Lauderdale also has the catchphrase, “Now that’s Americana” that he would say throughout the awards.
Ryan: That is copyrighted, trademark material. We have not been granted access to the catchphrase.
The cool thing about that, aside from it being a funny gag, is that Americana is such a broad genre and serves as a community for so many types of music. From that perspective, what do you guys feel is the importance of a festival and awards show like this?
Ryan: Part of that is a question that we’ll attempt to answer Wednesday evening.
Pattengale: As far as classifications go, it’s always a funny song and dance. And at tomorrow’s show there might be a song and dance about it. But in its essence, the question isn’t that hard to answer. Tomorrow night when we honor Buddy Guy with a Lifetime Achievement Award, it’s very obvious in the American history books that Buddy Guy will be filed as one of the greatest blues musicians from Chicago of a certain era. If that was the extent of the definition, it would only tell one story. Whereas when we get to bring him up on the stage and honor him in this community, it casts his legacy in a light that is very valid. What he’s done and what he’s written and what he’s played and what he’s invented over many years has a reach that’s long and far and crosses genres and crosses tastes and is a part of the language in a community that every single person that will be in the Ryman tomorrow night is involved in. If Buddy Guy was only relegated to those blues history books and to those communities, it wouldn’t tell the full story.

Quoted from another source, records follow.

crystal, space group, functional, computed energy gap [eV]
monoclinic Li₃EuBi₂S₆, C2/m, PBEsol, 0.00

Simulation summary

GaBP₂ (P4̄m2) was studied in PBEsol on HSE06 bands+SOC (remark: doubtful), where its electron mobility at 300 K (in the basal plane) equals 889.4 cm²/(V s), its electron mobility at 300 K (in the strained plane, on average) equals 889.4 cm²/(V s), its hole mobility at 300 K (along c) equals 731.9 cm²/(V s) and its hole mobility at 300 K (normal to the strained plane) equals 731.9 cm²/(V s).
Sc2Pt2GeTe (space group I-42d), (102) surface by DFT-r2SCAN (remark: may be polar) → γ_surf 1.3 J m⁻²
TbFe4As3(100) surface (space group C2/m) by DFT-r2SCAN → γ_surf 0.6 J m⁻²
magnesium nitride(10-1) surface (space group C2/m) by DFT-r2SCAN → γ_surf 1.3 J m⁻²
Pt2TiO6(031) surface (space group Pmn2_1) by r²SCAN+U (remark: may be polar) → γ_surf 1.4 J m⁻²
Pr4W8Si8C3 (space group P4/mmm), (103) surface by DFT-r2SCAN → γ_surf 1.8 J m⁻²
Ag2InGaTe2Se2 (space group P1), (10-1) surface by DFT-r2SCAN → γ_surf 0.3 J m⁻²
Nd(OH)2F (space group P21/m), (20-1) surface by r²SCAN+rVV10 → γ_surf 0.7 J m⁻²
GeB2As4O11(301) surface (space group C2) by DFT-r2SCAN (remark: perhaps lowered by a distortion) → γ_surf 0.4 J m⁻²
Pb2HfTiO6(10-10) surface (space group R3m) by DFT-r2SCAN → γ_surf 1.1 J m⁻²
Pb2Se5 (space group C2), (401) surface by r²SCAN+rVV10 → γ_surf 0.4 J m⁻²
Ca2TaNbN4(10-1) surface (space group P2/m) by DFT-r2SCAN → γ_surf 1.0 J m⁻²
magnesium cyanamide(01-12) surface (space group R-3m) by DFT-r2SCAN → γ_surf 0.6 J m⁻²
PdF2-type nickel fluoride(211) surface (space group Pa-3) by DFT-r2SCAN → γ_surf 0.9 J m⁻²
GaGeP(01-14) surface (space group P3m1) by DFT-r2SCAN (remark: may be polar) → γ_surf 1.0 J m⁻²
InSb3Te6 (space group P21/m), (102) surface by r²SCAN+rVV10 (remark: may be polar) → γ_surf 0.3 J m⁻²
CuBTe2 (space group I-42d), (101) surface by DFT-r2SCAN → γ_surf 0.5 J m⁻²
Sm4Ti3O12(0001) surface (space group R-3) by DFT-r2SCAN → γ_surf 1.1 J m⁻²
YMnCo4(111) surface (space group F-43m) by DFT-r2SCAN → γ_surf 1.9 J m⁻²
PdZnAs (space group F-43m), (110) surface by DFT-r2SCAN → γ_surf 0.8 J m⁻²
Li3AgNb4O12 (space group Im-3), (100) surface by DFT-r2SCAN → γ_surf 1.6 J m⁻²
thallium arsenic selenide(110) surface (space group P2_13) by r²SCAN+rVV10 → γ_surf 0.3 J m⁻²
K2ZnV2O7(110) surface (space group C2/c) by r²SCAN+U → γ_surf 0.4 J m⁻²
orthoferrite SmFeO3(121) surface by r²SCAN+U → γ_surf 1.3 J m⁻²
zinc-blende manganese selenide(110) surface (space group F-43m) by r²SCAN+rVV10 → γ_surf 0.6 J m⁻²
CsCl-type nickel monoaluminide(211) surface, without spin polarization by DFT-r2SCAN → γ_surf 2.1 J m⁻²
CuGaSi2As4(010) surface (space group Pc) by DFT-r2SCAN → γ_surf 0.7 J m⁻²
MgZnSiO4(201) surface (space group Pnma) by DFT-r2SCAN → γ_surf 1.3 J m⁻²
LiBe2BO4(100) surface (space group Pmn2_1) by DFT-r2SCAN → γ_surf 1.2 J m⁻²
Sc4ZrP5(10-17) surface (space group P6_3/mmc) by DFT-PBEsol → γ_surf 1.5 J m⁻²
ScMgAl2(100) surface (space group P4/mmm) by DFT-r2SCAN → γ_surf 1.3 J m⁻²
weberite-type La3TaO7(110) surface by DFT-r2SCAN → γ_surf 1.0 J m⁻²
Ta2H3(111) surface (space group Fdd2) by DFT-r2SCAN → γ_surf 0.9 J m⁻²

Simulation summary

mBJ+SOC gives aluminum selenide (I4_1md) an average electron effective mass of 0.44 m0. HSE06+D3(BJ) predicts that C2Br3N (P2_1/c) (at 1.5 GPa) has an average electron effective mass of 2.05 m0.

As he’s sitting there, the same thing is true about k.d. lang. Who would ever put k.d. lang and Buddy Guy in the same sentence together? But it makes a certain kind of sense and a perfect kind of sense when you see it in the context of this program that comes together at this annual gathering in Nashville. There is a commonality between these people. I think if you really got under the hood to investigate what that is, it’s two things. It’s a ferocity in spirit and it’s an individuality in people’s artistic identities.